June 12 – July 27, 2013.

Location:

A/P Gallery - 2010f 11 St SE

About the Exhibition

Proliferations of the Senses  – exhibition essay by Melinda Topilko

“A line, a tone, is not really important because it records what you have seen, but because of what it will lead you on to see”  – John Berger, On Drawing.

Using ‘writing and drawing in space’ Pascaline Knight has created A Knight move ou Petites Histoires Racontees Par Moi; an installation composed of a variety of pieces that utilize not only traditional printmaking techniques, but also collage, embroidery, sculptural elements and text. The title of the work references the game of chess, one of strategy and anticipation of another’s motives; the transformative action of butterfly from larval (or child) stage to adulthood; and the deeply personal subject matter of the underlying theme of the exhibition – death by suicide.

Referencing the daily and mundane details of life – often through a child-like lens – allows an access point to the work, and a glimpse into the invisible behind the visible that inspires Knight’s practice. This fragile reality, both intimate and shared, is communicated through a non linear narrative about death and grief created by the images, position of the objects and the use of text within the installation.

The centrepiece of the installation is the book A Knight Move ou I’Émergence de la Chrysalide. The silkscreened work is a combination of images and texts – in both French and English – taken from Knight’s personal journals, themselves a daily exploration of ideas through drawing and writing, and are presented alongside.

The wall works are a collection of smaller pieces that can be read individually and as a whole. Installed in a tight group, some with threads leading between and over each other, these pieces demonstrate Knight’s sensitivity for line and attention to detail. The images used and created are at once familiar and foreign, resulting in both clarity and ambiguity of meaning that allows the ‘mind to fill in the gaps, and make up its own storyline.’ 

Extending the dialogue, Knight has created cement sculptures engraved with the letters R – E – G – R – E – T, surrounded by small envelopes. Inviting viewers to write down a regret about a person lost, and then place it within one of the envelopes to leave behind, speaks to the universality and terrible uniqueness found in grief.

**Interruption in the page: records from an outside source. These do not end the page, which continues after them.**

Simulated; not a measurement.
{"formula": "CaSiO3", "space_group": "C2/c", "property": "electronic permittivity and Born charges", "method": {"name": "HSE06 perturbation theory, with the ions held, on the structure from r²SCAN", "program": "dft", "known_error": "In our tests of HSE06 on 19 crystals without moments, the electronic permittivity was typically 2% from the measured one, and at worst 35% too low."}, "notes": ["The indices and the reflectance, at normal incidence, hold well below the gap and above the vibrations, and the polarisability is by Clausius and Mossotti's relation. A single permittivity is a mean over directions, and the single index and the reflectance follow from the mean electronic permittivity. The principal indices are listed lowest first, and the birefringence is their spread.", "Tensors have x along a and y in the plane of a and b, and a Born tensor is that of the atom at its site's listed position, with a row for each direction of the field. An element's sites are numbered in the structure's order.", "The structure's stability wasn't tested in HSE06.", "The remaining notes are on the crystal's structure and ground state.", "A real form can lie above another if it is made at high pressure or temperature. DFT can also misrank two forms, as r²SCAN puts rutile above anatase, and hcp Co above bcc.", "The gap in r²SCAN is typically 20 to 30% too narrow, by our tests."], "caution": "The crystal's structure or ground state is in some doubt; see the notes after the results.", "values": {"electronic_permittivity": 2.63, "refractive_index": 1.62, "principal_refractive_indices": [1.609, 1.609, 1.647], "birefringence": 0.039, "reflectance_below_the_gap": 0.056, "electronic_polarisability_Å3_per_formula_unit": 5.55, "electronic_permittivity_tensor": [[2.59, 0, -0.01], [0, 2.59, 0], [-0.01, 0, 2.71]], "born_charges_e": [{"site": "Ca1", "mean": 2.41, "tensor": [[2.28, 0.22, -0.08], [0.23, 2.52, -0.07], [-0.03, 0.02, 2.41]]}, {"site": "Ca2", "mean": 2.4, "tensor": [[2.25, 0, 0.03], [0, 2.49, 0], [-0.02, 0, 2.46]]}, {"site": "Ca3", "mean": 2.4, "tensor": [[2.65, 0, -0.1], [0, 2.15, 0], [0.01, 0, 2.41]]}, {"site": "Ca4", "mean": 2.4, "tensor": [[2.26, 0, 0], [0, 2.51, 0], [-0.06, 0, 2.43]]}, {"site": "Ca5", "mean": 2.4, "tensor": [[2.44, 0.1, 0], [0.1, 2.32, -0.02], [-0.02, 0.04, 2.44]]}, {"site": "Si1", "mean": 2.96, "tensor": [[2.99, 0.01, 0.01], [0.02, 2.72, 0], [0.01, -0.01, 3.18]]}, {"site": "Si2", "mean": 2.96, "tensor": [[2.81, 0.13, 0], [0.12, 2.91, 0.01], [0.01, 0.01, 3.18]]}, {"site": "Si3", "mean": 2.95, "tensor": [[2.77, -0.11, 0], [-0.11, 2.94, 0], [0, 0, 3.14]]}, {"site": "O1", "mean": -1.79, "tensor": [[-2.24, 0.57, -0.02], [0.58, -1.64, 0], [-0.02, 0.01, -1.5]]}, {"site": "O2", "mean": -1.79, "tensor": [[-2.28, -0.55, -0.03], [-0.55, -1.59, -0.02], [-0.04, -0.02, -1.5]]}, {"site": "O3", "mean": -1.79, "tensor": [[-1.29, -0.03, -0.01], [-0.02, -2.59, -0.02], [0, -0.02, -1.5]]}, {"site": "O4", "mean": -1.78, "tensor": [[-1.53, -0.23, 0.27], [-0.2, -1.77, 0.42], [0.21, 0.33, -2.03]]}, {"site": "O5", "mean": -1.79, "tensor": [[-1.53, -0.19, -0.23], [-0.19, -1.76, -0.4], [-0.18, -0.31, -2.1]]}, {"site": "O6", "mean": -1.78, "tensor": [[-1.56, -0.22, 0.24], [-0.2, -1.76, 0.41], [0.19, 0.32, -2.02]]}, {"site": "O7", "mean": -1.78, "tensor": [[-1.54, -0.19, -0.21], [-0.21, -1.78, -0.43], [-0.16, -0.34, -2.01]]}, {"site": "O8", "mean": -1.79, "tensor": [[-1.86, 0, -0.46], [0, -1.42, -0.02], [-0.36, -0.01, -2.1]]}, {"site": "O9", "mean": -1.78, "tensor": [[-1.9, 0, 0.5], [0.03, -1.4, 0.01], [0.39, 0, -2.03]]}]}, "measured": ["Measured on CaSiO3 (phase not stated): refractive index 1.62.", "Measured on CaSiO3 (wollastonite, P-1): refractive index 1.61 (average index).", "Measured on CaSiO3 (wollastonite, P-1): refractive index 1.632 (at 589 nm, single listed value).", "Measured on CaSiO3 (wollastonite, P-1): size of the birefringence 0.014 (at 589 nm, gamma minus alpha).", "Measured on CaSiO3 (wollastonite, triclinic, P-1): size of the birefringence 0.014 (at 589 nm, natural mineral)."], "structure": {"cell": {"a": 6.826, "b": 11.846, "c": 19.59, "beta": 90.65}, "sites": [["Ca", "4a", 0, 0, 0], ["Ca", "4e", 0, 0.0045, 0.25], ["Ca", "4e", 0, 0.3288, 0.25], ["Ca", "4e", 0, 0.6578, 0.25], ["Ca", "8f", 0.0111, 0.3355, 0.5004], ["Si", "8f", 0.0933, 0.1703, 0.6279], ["Si", "8f", 0.2016, 0.2027, 0.1222], ["Si", "8f", 0.2066, 0.4615, 0.1249], ["O", "8f", 0.0517, 0.0574, 0.8739], ["O", "8f", 0.0561, 0.2815, 0.8748], ["O", "8f", 0.1096, 0.3327, 0.1237], ["O", "8f", 0.1452, 0.1491, 0.1936], ["O", "8f", 0.1523, 0.1546, 0.0479], ["O", "8f", 0.1547, 0.4876, 0.6974], ["O", "8f", 0.1581, 0.4849, 0.5524], ["O", "8f", 0.1911, 0.1721, 0.7022], ["O", "8f", 0.2009, 0.1703, 0.5565]], "relaxed_in": "r²SCAN", "starting_structure": "a measured one from the Crystallography Open Database"}, "ground_state": {"method": "r²SCAN", "program": "dft", "energy_above_hull_meV_per_atom": 17, "magnetic_order": "none"}, "notes_on_the_results": {"notes": ["The remaining notes are on the crystal's structure and ground state.", "The crystal lies 17 meV per atom above another structure of this formula, a measured one (COD 9005777) in space group P-1."]}, "run_times": {"this_property": ["HSE06 single point (60 atoms, 9 k-points): 66 s on 16 vCPUs (Intel Xeon).", "HSE06 DFPT permittivity and Born charges with their ground state (60 atoms, 9 k-points, further k-points of its own for the field's response): 5.2 min on 32 vCPUs (Intel Xeon).", "Together these used 3.1 vCPU-hours."]}}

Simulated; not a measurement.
{"formula": "MnCrSnCl6", "space_group": "Cc", "property": "electric field gradients and quadrupole couplings", "method": {"name": "r²SCAN+U+rVV10 (U = 1.7 eV on Mn and 1 eV on Cr)", "program": "dft", "known_error": "In our tests on 74 crystals, none a known magnet or with a U, 83 quadrupole couplings lay typically 10% from the measured ones, but small ones can be far off, and in four salts with nearly degenerate d orbitals Fe's Mössbauer splittings were mostly 1.6 to 3 times too large."}, "notes": ["The gradients are for atoms at rest. Vzz is the tensor's principal value of largest size. A coupling is the size of eQVzz/h, for the isotope's tabulated quadrupole moment Q (Stone, IAEA, INDC(NDS)-0833, 2021). A site's number counts its element's sites in the structure's order.", "Spin–orbit coupling is left out, which can move the gradients at and beside Sn. In our tests it moved some heavy elements' by next to nothing, and Bi's in Bi₂Se₃ by over half.", "The gradients are those of the magnetic state, whose order, uneven filling of the orbitals or slight distortion can give a site a gradient or an asymmetry that the structure's symmetry forbids. Where it makes a site's atoms differ, the largest is given. An NQR line leaves out the hyperfine field of that order, which would split it.", "The remaining notes are on the crystal's structure and ground state.", "In our tests on five chlorides and bromides, the gap in r²SCAN with a U was up to 1.5 eV too narrow.", "r²SCAN+U+rVV10 can choose the wrong magnetic order, or give one to a crystal that really has none.", "With a U, an order of the d orbitals can distort a crystal far more than it really does."], "caution": "The crystal's structure or ground state is in some doubt; see the notes after the results.", "values": {"sites": {"Mn": {"Vzz_1e21_V_per_m2": 1.93, "asymmetry": 0.22, "isotope": "55Mn", "quadrupole_coupling_size_MHz": 15.4, "highest_NQR_line_MHz": 4.58}, "Cr": {"Vzz_1e21_V_per_m2": -6.89, "asymmetry": 0.15, "isotope": "53Cr", "quadrupole_coupling_size_MHz": 25.0, "highest_NQR_line_MHz": 12.5}, "Sn": {"Vzz_1e21_V_per_m2": 4.35, "asymmetry": 0.69}, "Cl1": {"Vzz_1e21_V_per_m2": -9.64, "asymmetry": 0.34, "Vzz_axis": "at 85° to its shortest bond (to Cr)", "isotope": "35Cl", "quadrupole_coupling_size_MHz": 19.0, "highest_NQR_line_MHz": 9.7}, "Cl2": {"Vzz_1e21_V_per_m2": 9.41, "asymmetry": 0.71, "Vzz_axis": "towards a neighbouring Sn", "isotope": "35Cl", "quadrupole_coupling_size_MHz": 18.6, "highest_NQR_line_MHz": 10.0}, "Cl3": {"Vzz_1e21_V_per_m2": -9.2, "asymmetry": 0.58, "Vzz_axis": "at 85° to its shortest bond (to Cr)", "isotope": "35Cl", "quadrupole_coupling_size_MHz": 18.2, "highest_NQR_line_MHz": 9.58}, "Cl4": {"Vzz_1e21_V_per_m2": -9.51, "asymmetry": 0.37, "Vzz_axis": "at 84° to its shortest bond (to Cr)", "isotope": "35Cl", "quadrupole_coupling_size_MHz": 18.8, "highest_NQR_line_MHz": 9.61}, "Cl5": {"Vzz_1e21_V_per_m2": -8.64, "asymmetry": 0.46, "Vzz_axis": "at 84° to its shortest bond (to Cr)", "isotope": "35Cl", "quadrupole_coupling_size_MHz": 17.1, "highest_NQR_line_MHz": 8.83}, "Cl6": {"Vzz_1e21_V_per_m2": 9.91, "asymmetry": 0.59, "Vzz_axis": "towards a neighbouring Sn", "isotope": "35Cl", "quadrupole_coupling_size_MHz": 19.6, "highest_NQR_line_MHz": 10.4}}}, "structure": {"cell": {"a": 6.361, "b": 11.472, "c": 12.279, "beta": 91.97}, "sites": [["Mn", "4a", 0, 0.1638, 0], ["Cr", "4a", 0.0015, 0.1643, 0.5002], ["Sn", "4a", 0.0182, 0.4971, 0.7487], ["Cl", "4a", 0.1426, 0.0066, 0.3974], ["Cl", "4a", 0.1879, 0.3289, 0.3712], ["Cl", "4a", 0.1889, 0.3204, 0.8823], ["Cl", "4a", 0.3228, 0.1805, 0.6101], ["Cl", "4a", 0.3362, 0.1925, 0.111], ["Cl", "4a", 0.3617, 0.4897, 0.63]], "relaxed_in": "r²SCAN+U+rVV10 (U = 1.7 eV on Mn and 1 eV on Cr)", "starting_structure": "a calculated one from the Alexandria database"}, "ground_state": {"method": "r²SCAN+U+rVV10", "program": "dft", "energy_above_hull_meV_per_atom": 29, "magnetic_order": "antiferromagnetic"}, "notes_on_the_results": {"notes": ["By Löwdin's projections, Cl1's p orbital along the axis of Vzz holds 1.95 electrons, and the two across it 1.80 each on average; Cl4's p orbital along the axis of Vzz holds 1.95 electrons, and the two across it 1.80 each on average; Cl6's p orbital along the axis of Vzz holds 1.72 electrons, and the two across it 1.91 each on average. These counts move charge from anions to cations, so they compare only between sites with like neighbours, and to about 0.03 electron. In our tests an imbalance of under 0.2 electron followed the gradient poorly.", "The remaining notes are on the crystal's structure and ground state.", "The crystal's relaxation began in space group P-31c with 18 atoms in the primitive cell, and didn't keep that symmetry.", "The electrons with a U may settle in several states, and this is the lowest that a search found in this cell."]}, "run_times": {"this_property": ["r²SCAN+U+rVV10 single point with electric field gradients (18 atoms, 108 k-points, spin-polarised): 3.0 min on 16 vCPUs (Intel Xeon).", "r²SCAN+U+rVV10 single point (18 atoms, 108 k-points, spin-polarised): 3.1 min on 16 vCPUs (Intel Xeon).", "Together these used 97 vCPU-minutes."]}}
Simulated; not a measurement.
{"formula": "CaBiRuO6", "space_group": "P-31c", "property": "refractive index and optical absorption", "method": {"name": "r²SCAN by independent particles, moved to HSE06's gap, without excitons, local fields, phonons or spin–orbit coupling", "program": "dft", "known_error": "We have no test on magnets, and in our tests on 54 other crystals with direct gaps over 1.2 eV, it missed the refractive index measured below the gap by 3% on average."}, "notes": ["Spin–orbit coupling, which is left out, may change the gap and this spectrum.", "The onsets share the error of HSE06's gap. In our one test on a magnet of a 4d or 5d metal HSE06's gap was about 2 eV wider than the measured one, and in 44 magnetic insulators of 3d metals it missed by 0.7 eV on average.", "The remaining notes are on the crystal's structure and ground state.", "The magnetic orders were compared without spin–orbit coupling, which is strong on Ru, and can change which is lowest.", "r²SCAN can choose the wrong magnetic order, or give one to a crystal that really has none."], "caution": "Some of these results are doubtful; see the notes after them.", "values": {"refractive_index_at_long_wavelengths": 2.48, "electronic_permittivity": 6.14, "refractive_index_at_589_nm": 2.97, "refractive_index_at_589_nm_by_polarisation": {"across c": 3.23, "along c": 2.38}, "birefringence_at_long_wavelengths": 0.518, "birefringence_at_589_nm": 1.068, "abbe_number": null, "onset_of_direct_absorption_at_1_per_μm_eV": 2.22, "onset_above_band_gap_eV": 0.19, "onset_of_direct_absorption_at_10_per_μm_eV": 2.36, "direct_absorption_at_589_nm_per_μm": 0, "efficiency_of_an_ideal_solar_cell_0.5_μm_thick_by_direct_absorption_percent": 16.7}, "structure": {"cell": {"a": 5.375, "c": 9.853}, "sites": [["Ca", "2b", 0, 0, 0], ["Bi", "2c", "1/3", "2/3", 0.25], ["Ru", "2d", "2/3", "1/3", 0.25], ["O", "12i", 0.0256, 0.3763, 0.6392]], "relaxed_in": "r²SCAN", "starting_structure": "a calculated one from the Alexandria database"}, "ground_state": {"method": "r²SCAN", "program": "dft", "energy_above_hull_meV_per_atom": 30, "magnetic_order": "antiferromagnetic"}, "notes_on_the_results": {"notes": ["Every transition is moved up by 1.23 eV, which makes the least direct gap 2.14 eV, as in HSE06. The band gap in HSE06 is 2.03 eV, and without phonons nothing is absorbed between the two.", "The transition across r²SCAN's least direct gap is forbidden or nearly so: its Kane energy 2|p|²/m is under 0.01 eV. The first transition at that point whose mean Kane energy is 1 eV or more lies 2.32 eV higher.", "Some polarisation reaches 1 per μm at 2.20 eV, and at 2.29 eV all of them do, a spread of 0.09 eV. By axis, it is first reached at 2.21 eV across c and 2.27 eV along c.", "Up to 9 eV, the mean ε₂, smoothed, has peaks of 7.6 at 2.7 eV, 5.0 at 4.4 eV, 4.5 at 6.4 eV and 6.1 at 7.9 eV.", "The mean index rises by 0.7242 from 656 to 486 nm, for an Abbe number of 2.7, which doesn't count, since the crystal absorbs at or near those wavelengths.", "Sunlight (AM1.5G) offers 14.0 mA/cm² above the band gap of 2.03 eV, of which a film 500 nm thick on a mirror, with no reflection at its front, absorbs 10.5 by direct transitions. With only the radiative loss of a perfect absorber with that gap, a film's efficiency would be 16.7%. That is as uncertain as the absorption near the edge.", "The shift exceeds the gap that it corrects, so the strength of the absorption near the edge is uncertain. Where that absorption is strong, the index is uncertain too, even at long wavelengths. In a magnet one shift for all transitions is crude, and those within an ion's own shell, which colour many such crystals, are missing. Its magnetic order, with its orbitals, has less symmetry than the given structure, and so adds to any difference between polarisations. Domains, or warmth, would average that part out. With Bi, spin–orbit coupling could lower the edge by anything from almost nothing to about 1.2 eV, depending on which states form it. If p, d or f levels of Bi form a band edge, spin–orbit coupling mixes them, which can brighten a weak or forbidden transition, though not one that parity forbids, and can shrink the spread between polarisations.", "The order of its spins splits polarisations that the given structure makes alike, so the spread of the onsets is unsure, and the birefringence may owe something to that order.", "The remaining notes are on the crystal's structure and ground state.", "A non-collinear magnetic order, of which none was calculated, is likely to be lower.", "Without a U, the gap in r²SCAN of a compound with moments on an open d shell can be several times too narrow."]}, "run_times": {"this_property": ["HSE06 single point with band energies (36 atoms, 16 k-points, bands at 6 k-points, spin-polarised): 2.1 min on 16 vCPUs (AMD EPYC).", "r²SCAN single point with independent-particle optics, 2 runs (36 atoms, 90 k-points, spin-polarised): 62 s (1 k-point for the optics, 86 empty bands) and 34 min (146 empty bands) on 16 vCPUs (AMD EPYC).", "Together these used 10 vCPU-hours."]}}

Acknowledging the impossibility of knowing an individual’s inner emotions and thoughts, Knight not only allows for, but cultivates and anticipates, the viewer’s unique and personal interpretation of the objects present both singularly and as a whole. Within the framework of Death, Knight creates a space both physical and conceptual that plays with the tension created by our denial of the inevitable. In this way, she is also speaking to the universality and unifying possibilities of the processes of grief and loss, and how ‘our senses are perforations that allow experiences to leak between us’.

The artist would like to thank the Canada Arts Council and the Quebec Arts Council as well as IPOLC for their support in the realisation of this installation.

About the Artist

Born in 1969, Pascaline Knight lives and works in Montreal. She received her Bachelor of Fine Arts from Concordia University. She was selected by David Uss for an exhibition in Galerie VAV at Concordia in 1996. She studied and practiced abroad at the University of Philadelphia in Rome, Italy, a four month study in India, a residency at the Printers Guild of Leith in Edinburgh, Scotland and at the Lama Foundation in Taos, New Mexico. Upon return to Montreal in 2001, she developed silkscreen interventions with which she performed while directly printing phrases, questions (what makes the irreversiblet). These interventions take diverse forms, including the exhibition Aux Bons Plaisirs Fugace/ Sans Nom at Dare-Dare in Montreal. 

Knight received grants from CALQ and CAC to write and publish the book A Knight Move. In 2011 she collaborated with Guillaume Brisson-Darveau with whom she has completed several residencies across Canada. Together they continue to explore the possibilities of silkscreening, sculpture and performance, which ore brought together through installations.

She is currently pursuing an artistic practice that comprises of performance, drawing, writing and collage.